North by Southeast: On the Road with Open Doors
The Open Doors journey through Southeast Asia reaches Mongolia. It’s a vast land, a land of few, the land of Genghis Khan. It’s a land where cinema has the space, and the talent, to grow (again).
Extreme. That's how Mongolia is, bouncing between opposite summits. It bounces between being gigantic by geography and tiny by population; between being for a few - just three million - and having been for only one, Genghis Khan; between having all the space in the world available to make yourself comfortable and not being able to stay still, as with 40% of the nomadic population; between the imposing Soviet past and the young democratic present, between the structured propaganda cinema that was and the fragile auteur cinema that it is. Or maybe not just yet.
To think of Mongolia is to think of a very large physical and human space; whereas in Switzerland you can meet two hundred people in Mongolia you already have to stop after the second person, as there are two Mongols for every square kilometer. It is the least densely populated country in the world, dominated by the steppe, the Gobi, and the peaks of the Altai. It’s one and a half million square kilometers for a handful of cities. One of which, the capital Ulan Bator, the capital, houses one in three Mongolians. There are cinemas, and there is cinema. It is young, with forgotten ancestors between the end of a domination that took everything away and the beginning of a democracy that had no time to think about cinema at all.

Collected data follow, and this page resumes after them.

{"formula": "calcium-substituted zincblende AlN with a cation-site dopant fraction of 18.8% balanced by vacancies at 6.25% of the nitrogen positions", "case": "fully relaxed Al39Ca9N45 supercell, one special quasi-random structure", "xc": "r²SCAN", "remark": "not checked against measurements", "E − Ewz [meV per formula unit]": 146.1}
{"formula": "gas-phase dissociation MoEtCl⁻ (rearranged) → MoEt + Cl⁻", "xc": "ωB97M-V//ωB97X-D3(BJ)", "remark": "not checked against measurements", "ΔE_diss(0 K) [eV]": 1.96}
{"formula": "Sn_Si in PtSi(011) (Si termination, depth 1.9 Å)", "case": "shortest axis b, longest axis c", "xc": "r2SCAN+rVV10 on rescaled rev-vdW-DF2 geometries", "remark": "the same calculation in rev-vdW-DF2 missed its lab check on pure metals; metastable, as the impurity lies lower away from the site", "impurity formation energy E_form for Sn in place of Si, relative to the elemental solids α-Sn and Si [eV]": 0.94, "ΔE_seg (this site minus the equivalent site at 5.1 Å depth) [eV]": 0.00}
{"formula": "Si(CH3)3(a) → Si(CH3)2(a) + CH3(a) on the copper (111) surface", "xc": "rev-vdW-DF2", "remark": "this method missed its lab check; only an estimate, as no saddle converged", "reaction barrier measured from the adsorbed reactant [eV]": 1.09}
{"formula": "hydroxyl-covered α-Al2O3(0001) surface bearing 15.3 bridging OH groups nm⁻²", "case": "reaction O-H* + Hf(NEtMe)4 → O-Hf(NEtMe)3* + HNEtMe (first ligand exchange), cell cross-section 1.37 nm² parallel to the surface", "xc": "r2SCAN+rVV10", "net Bader charge of the reacting H atom at the saddle point [e]": 0.55, "net Bader charge of the reacting Hf atom at the saddle point [e]": 2.50, "net Bader charge of the reacting N atom at the saddle point [e]": -1.19}
{"formula": "amorphous InGaZnO_x (In/Ga/Zn molar ratio 2/1/2)", "case": "O atom (neighbours Ga at 1.80 Å (which has 4 O), In at 2.11 Å (5 O), In at 2.17 Å (5 O); 1.6 Å from the defect) at an O vacancy (charge +2; the missing O was bonded to 2 In, 1 Ga and 1 Zn; nearest metals Zn at 2.0 Å, Ga at 2.4 Å, In at 2.4 Å, In at 2.4 Å and Zn at 3.2 Å), convolved with a 1 eV broadening function, energies calibrated on the observed peak of ZnO", "xc": "r2SCAN with a full core hole", "remark": "such values missed their lab check; a learned potential made the glass; includes a lasting rearrangement of the glass", "oxygen K-edge photoabsorption onset (defined by σ reaching 0.25 Mb) [eV]": 531.98, "normalized first moment of the O K-edge XAS spectrum over 528–548 eV [eV]": 538.78, "O K-edge XAS peak position (1st of 4 peaks) [eV]": 533.6, "O K-edge photoabsorption peak location (no. 2 of 4) [eV]": 535.9, "energy of the 3rd of 4 peaks in the O K-edge XAS spectrum [eV]": 540.9, "O K-edge XAS peak position (4th of 4 peaks) [eV]": 546.1}
{"formula": "cluster of 2 Cu atoms on Si0.5Ge0.5(100)-2×1 whose dimer atoms are all singly H-terminated", "case": "lowest-energy structure found, unreacted with the surface", "xc": "HSE06+D3(BJ)//r2SCAN+rVV10", "remark": "the same calculation in r2SCAN+rVV10 missed its lab check; an atom lies within the surface; includes the cost of raising sunken adatoms to the surface; rests on an intact structure that is metastable against reacting with the surface", "energy per atom to break the cluster up completely into isolated adatoms on the surface [eV]": 0.45, "detachment energy of one atom to an isolated adatom [eV]": 0.89}
{"formula": "InGaZnO4 (IGZO)", "sg": "P2/m", "case": "vacancy–tungsten complex (v(Ga)–W(In)), Ga and Zn ordered in rows, charge +2, spin 1, on the In site with 6 O at a mean 2.19 Å, about C1 symmetry, nucleus: O with 2 Ga at 1.89 to 2.17 Å and 2 Zn at 1.98 to 1.99 Å, 4.27 Å from the atom with the most spin", "xc": "DD-PBE0 on HSE06 geometries", "a_iso(¹⁷O) [MHz]": -10.4, "anisotropic ¹⁷O hyperfine coupling constant b (A∥ = a + 2b) [MHz]": -6.22, "integrated spin magnetization in the atom's Voronoi volume [electrons]": 0.070}
{"formula": "B19 MoRh", "xc": "HSE06", "remark": "not checked against measurements; the lattice has imaginary phonons at 295 K in one or more functionals", "specific Sharvin conductance, (001) plane [×10¹⁵ S/m²]": 0.957, "specific Sharvin conductance, (100) plane [×10¹⁵ S/m²]": 1.06, "specific Sharvin conductance, (010) plane [×10¹⁵ S/m²]": 1.28, "specific Sharvin conductance, (110) plane [×10¹⁵ S/m²]": 1.29, "specific Sharvin conductance, (101) plane [×10¹⁵ S/m²]": 1.08, "specific Sharvin conductance, (011) plane [×10¹⁵ S/m²]": 1.25}
{"formula": "gas-phase reaction Al(CH3CH(CH2)CH3)2(hfac) → Al(CH3CH(CH2)CH3)(hfac)(CH3) + CH3CHCH2", "case": "hfac: hexafluoroacetylacetonate", "xc": "ωB97M(2)//PBE0-D3(BJ)", "remark": "the same calculation in ωB97M-V missed its lab check on main-group barriers", "activation enthalpy ΔH‡ at 298 K, one step [kJ/mol]": 232.1}
{"formula": "formation of [Sc(SO4)(H2O)5]⁺ from [Sc(H2O)7]³⁺ and SO4²⁻ in aqueous solution with release of 2 H2O", "case": "ligand, in any protonation state: sulfate", "xc": "ωB97M-V/SMD//B3LYP-D4 with 12 explicit outer waters plus a DLPNO-CCSD(T) correction found without them", "remark": "the same calculation in ωB97M-V/SMD missed its lab check; the method's mean absolute error on like measurements is 2.3 log units", "binding constant expressed as log10 K at 25 °C": 8.7}
{"formula": "gaseous RuCl2(CO)3", "case": "name: tricarbonyldichlororuthenium", "xc": "B2GP-PLYP-D3(BJ)//ωB97X-D3(BJ)", "remark": "not checked against measurements", "first vertical ionization energy [eV]": 9.66, "AIE [eV]": 9.44, "E(neutral) − E(anion) with both at the neutral equilibrium geometry [eV]": 2.40, "adiabatic electron affinity (EA_a) [eV]": 2.90, "anion vertical detachment energy [eV]": 3.35}
{"formula": "single Mo adatom on clean NiSi(010) (Pnma setting with b as the shortest axis)", "xc": "transition-state theory on r2SCAN+rVV10", "remark": "this method missed its lab check on barriers; probably depends on the cell's size; the thin slab distorts; the surface is metastable, as it has a lower form", "hop frequency per pathway in the second easiest direction at 25 °C [s⁻¹]": 2.2e-33, "hop frequency per pathway in the second easiest direction at 100 °C [s⁻¹]": 3.6e-24, "hop frequency per pathway in the second easiest direction at 250 °C [s⁻¹]": 1.2e-13, "hop frequency per pathway in the second easiest direction at 400 °C [s⁻¹]": 7.8e-08}
{"formula": "clean (110) surface of tungsten", "case": "(cyclopentadienyl)tris(dimethylamido)hafnium adsorbed on a full inhibitor layer of 3-hexyne (bound by hexyne → C6H9* + ½ H2; 3.4 per nm²), cell footprint 1.48 nm²", "xc": "optB88-vdW//r2SCAN+rVV10", "remark": "not checked against measurements", "adsorption energy for molecular (undissociated) adsorption, negative if favourable [eV]": -1.00}
{"formula": "pristine rhodium (111) substrate", "case": "O atom (in CO; bonded to C) of the adsorbed product of the step Ru(dmbd)(CO)3 → Ru(dmbd)(CO)2* + CO* (dmbd = 2,3-dimethylbutadiene), surface coverage 1.01 nm⁻²", "xc": "r2SCAN ΔSCF on r2SCAN+rVV10 geometries", "remark": "not checked against measurements; the product may have lower forms", "O 1s CLS after adding the surface's pre-adsorption work function (ref. O bonded to C in Ru(dmbd)(CO)3 gas) [eV]": -3.64, "initial-state part of the O 1s shift (relative to O bonded to C in gaseous Ru(dmbd)(CO)3, after adding the adsorbate-free surface's work function) [eV]": -0.63, "final-state (screening) part of the O 1s shift (relative to O bonded to C in gaseous Ru(dmbd)(CO)3, after adding the adsorbate-free surface's work function) [eV]": -3.01}
{"formula": "the coincidence interface of Pnma NiSi(010) with two sheets of graphene", "case": "matched at 4:21 surface cells, rotated by 12.6°, graphene strained by 2.4% and 1%", "xc": "rev-vdW-DF2", "remark": "the same calculation in r2SCAN missed its lab check; an idealized interface; a lower structure may exist", "work of adhesion [J/m²]": 0.33, "separation energy of the interface, with interfacial atoms staying on their original sides [J/m²]": 0.35}
{"formula": "TaP (tantalum phosphide)", "sg": "I41md", "case": "free-standing 2.28 nm thick (001) film, non-symmetric slab, 16 layers of atoms with tantalum topmost, at 300 K, current parallel to the less resistive <100> axis in the film plane", "xc": "PBEsol + non-self-consistent spin-orbit coupling on rescaled r2SCAN geometries", "remark": "not checked against measurements; functionals differ widely on its moments", "width-normalised Sharvin conductance GSh/W [G₀/nm]": 10.8, "specific ballistic conductance Gb/A [×10¹⁵ S/m²]": 0.368, "(G_bal/A)/(G_bal/A)_bulk": 10.3, "conductivity normalised by its bulk value at the same constant τ": 8.84}
{"formula": "gaseous NiOF", "case": "name: fluorooxonickel", "xc": "ωB97X-D3(BJ)", "harmonic vibrational frequency of mode 1 of 4 (ascending order) [cm⁻¹]": 166, "harmonic vibrational frequency of mode 2 of 4 (ascending order) [cm⁻¹]": 171, "harmonic vibrational frequency of mode 3 of 4 (ascending order) [cm⁻¹]": 654, "harmonic vibrational frequency of mode 4 of 4 (ascending order) [cm⁻¹]": 879}
{"formula": "t-HfO2 (100) slab in vacuum (P42/nmc, 8 cation layers)", "case": "Miller indices referred to a 3.6 × 3.6 × 5.2 Å cell, 1 NH3 adsorbed per 37 Å² surface cell on each side", "xc": "r2SCAN+rVV10", "remark": "not checked against measurements; it may have no barrier to the lower form; rough, as the bare film leaves this phase; only metastable", "adsorption energy per NH3 relative to the bare film (negative if favorable) [eV]": -0.960}
{"formula": "an O vacancy near the interface of nitrided SiO2 on the polar faces of 4H-SiC", "case": "5.5 Å into the amorphous SiO2 from interface 1, the Si face, (0001), of 4H-SiC against nitrided SiO2, at a site bonded to 2 Si", "xc": "TASK", "remark": "one site in one model; not converged with the cell's size; the same calculation in HSE06 missed its lab check", "defect effective U parameter centered on charge state +1 [eV]": -1.63}
{"formula": "bare β-Si3N4(0001)", "case": "surface Si atom (bonded to 3 N, and to Cl of the adsorbate; 0.2 Å below the adsorbate-free surface's top heavy atom) beside reacted SiH2Cl2 (split into ClH2Si (on N and Si) and Cl (on Si)), coverage 0.67 per nm²", "xc": "PBEsol ΔSCF on r2SCAN+rVV10 geometries", "remark": "its lab check passed, but had no case like this; the surface is metastable, as it has a lower form; other products may be lower", "Si 2p3/2 XPS binding energy referred to the vacuum level of the surface before adsorption and calibrated to a single measured peak [eV]": 107.82, "Si 2p3/2 BE shift from the substrate signal [eV]": 1.09}
{"formula": "HF adsorbed on O-precovered Mo(110) with 10.7 O atoms per nm²", "case": "1.12 nm² of surface per periodic cell", "xc": "rev-vdW-DF2", "remark": "the layer has a lower arrangement that the search missed", "shortest F–Mo bond length between adsorbate and surface [angstrom]": 2.43, "d_F–H of the adsorbed species [angstrom]": 0.98}
{"formula": "dissociative ionization of gas-phase TeO2 by electron impact to give TeO⁺ + O + 2e⁻", "xc": "B2GP-PLYP-D3(BJ)//ωB97X-D3(BJ)", "remark": "not checked against measurements", "thermochemical onset at 0 K [eV]": 12.92}
{"formula": "amorphous InGaZnO_x (In/Ga/Zn molar ratio 1/3/2)", "case": "O atom (bonded to 1 Ga and 2 Zn; 2.60 Å from the defect) at interstitial H (charge -1; as H on metal; nearest metals In at 1.7 Å, Zn at 1.9 Å, Ga at 2.3 Å, Ga at 2.9 Å and In at 3.3 Å)", "xc": "r²SCAN", "remark": "not checked against measurements; a learned potential made the glass; usually not the lowest form at this charge; without the cell's charged background, about 0.2 eV higher per unit of positive charge; with the core hole its sign may differ", "initial-state O 1s core-level binding energy shift relative to the O average in the defect-free film [eV]": -0.23, "change in the atom's initial-state O 1s binding energy on introducing the defect [eV]": -0.04}
{"formula": "Si(111) with every top Si atom bearing a single H", "case": "etch step (*Si)SiH(OH)2 + H2O(g) → *SiH + SiH(OH)3(g) (H2O breaking the last Si-Si back bond), simulation cell with a 1.15 nm² cross-section parallel to the surface", "xc": "transition-state theory on rev-vdW-DF2//r2SCAN+rVV10", "remark": "r2SCAN+rVV10 missed its lab check on barriers", "log10 of the rate of passing over the activation barrier in s⁻¹ per available site, gas reactant at 1 Torr, 25 °C": -13.9, "log10 of the rate of passing over the activation barrier in s⁻¹ per available site, gas reactant at 1 Torr, 250 °C": -7.1, "log10 of the rate of passing over the activation barrier in s⁻¹ per available site, gas reactant at 1 Torr, 600 °C": -3.3, "log10 of the first-order rate constant in s⁻¹ for reaction of the adsorbed reactant at 25 °C": -9.2, "log10 of the first-order rate constant in s⁻¹ for reaction of the adsorbed reactant at 250 °C": -0.1, "log10 of the first-order rate constant in s⁻¹ for reaction of the adsorbed reactant at 600 °C": 4.8}
{"formula": "gaseous MoCl6", "case": "name: molybdenum hexachloride", "xc": "B2GP-PLYP-D3(BJ)//ωB97X-D3(BJ)", "remark": "not checked against measurements; spin-contaminated", "first vertical ionization energy [eV]": 11.04}
{"formula": "the gas-phase ion-pair formation e⁻ + InEt2Cl → InEtCl⁻ + C2H5⁺ + e⁻", "xc": "PBE0-D3(BJ)//ωB97X-D3(BJ)", "remark": "not checked against measurements", "thermochemical onset at 0 K [eV]": 8.49}
{"formula": "aqueous cleavage of the Si-O bond of SiH(OSiH3)2-OSiH3 (a cluster model of hydrogen silsesquioxane) by water (helped by H3PO4)", "case": "1 M etchant, 3 more waters treated explicitly, associative channel", "xc": "ωB97M-V/SMD//B3LYP-D4", "remark": "this method missed its lab check", "electronic energy of the pre-reaction complex with respect to the separated reactants [kJ/mol]": -37.8, "electronic energy of the first transition state (Si-O bond formation) relative to the separated reactants [kJ/mol]": -10.6, "Eel(adduct intermediate) − Eel(separated reactants) [kJ/mol]": -12.6, "electronic energy of TS2 (Si–O bond cleavage and 2 H transfers) relative to separated reactants [kJ/mol]": 23.5, "electronic energy of the exit-channel complex relative to the separated-reactant asymptote [kJ/mol]": -29.6}
{"formula": "gas-phase dissociative ionization e⁻ + ZnMe2(NMe3) → ZnMe(NMe3)⁺ + CH3 + 2 e⁻", "xc": "r2SCAN-D4//ωB97X-D3(BJ)", "remark": "not checked against measurements", "thermochemical onset at 0 K [eV]": 7.70}
{"formula": "O vacancy filled by one H in amorphous In-Ga-Zn oxide, In:Ga:Zn atomic ratio 1:4:1", "case": "q = -1, H–Ga = 1.52 Å, H–In = 2.10 Å, nearest O at 2.52 Å from H", "xc": "r²SCAN", "remark": "a learned potential made the glass; this method's wavenumbers just missed their lab check", "highest H vibrational frequency in the harmonic approximation [cm⁻¹]": 2111, "Bader net charge on hydrogen [e]": -0.42}
{"formula": "α-cristobalite SiO2(101) surface with 4.9 single silanol groups per nm²", "case": "band of the antisymmetric C-H stretch of CH3 bonded to N (the lower in wavenumber of 2 such; 2 modes per cell) at the reacting site after the step O-H* + SiMe2(NMe2)2 → O-SiMe2(NMe2)* + HNMe2, cell covering 1.6 square nanometres", "xc": "PBEsol", "remark": "not checked against measurements; the product may have lower forms", "per-cell infrared absorption intensity for light polarized normal to the surface [km/mol]": 8.3}
{"formula": "dissociative attachment process e + SiFI3 → I⁻ + SiFI2 in the gas phase", "xc": "PBE0-D3(BJ)//ωB97X-D3(BJ)", "remark": "not checked against measurements", "thermochemical onset at 0 K [eV]": -0.01}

In the 1920s, Mongolian cinema was the off-campus student of the great Soviet master. They were crew members, students and people to raise and train to understand, fifteen years later, that this was the ideal tool for propaganda. In the mid-1930s, the national Soviet-style film studios, Mongol Kino, forged the first national films, but directed by Russians. And the works, thanks to the socialist distributive firepower, reached the entire country, eliminating apparently unbridgeable distances. It took another fifteen years to see the first generation of Mongolian filmmakers grow and develop a grown up, trained, capable voice. Jigjid Deejid and Tsogt Taij drew the most important pages in the history of the big screen, and the new generation was already trampling behind, ready to set the "golden age" on fire. There was Mongolian cinema, and it traveled from the Gobi to the Altai. Its voice, however, came from the West and had a Soviet accent. And when that voice went silent, twenty years later, the cinemas shut down.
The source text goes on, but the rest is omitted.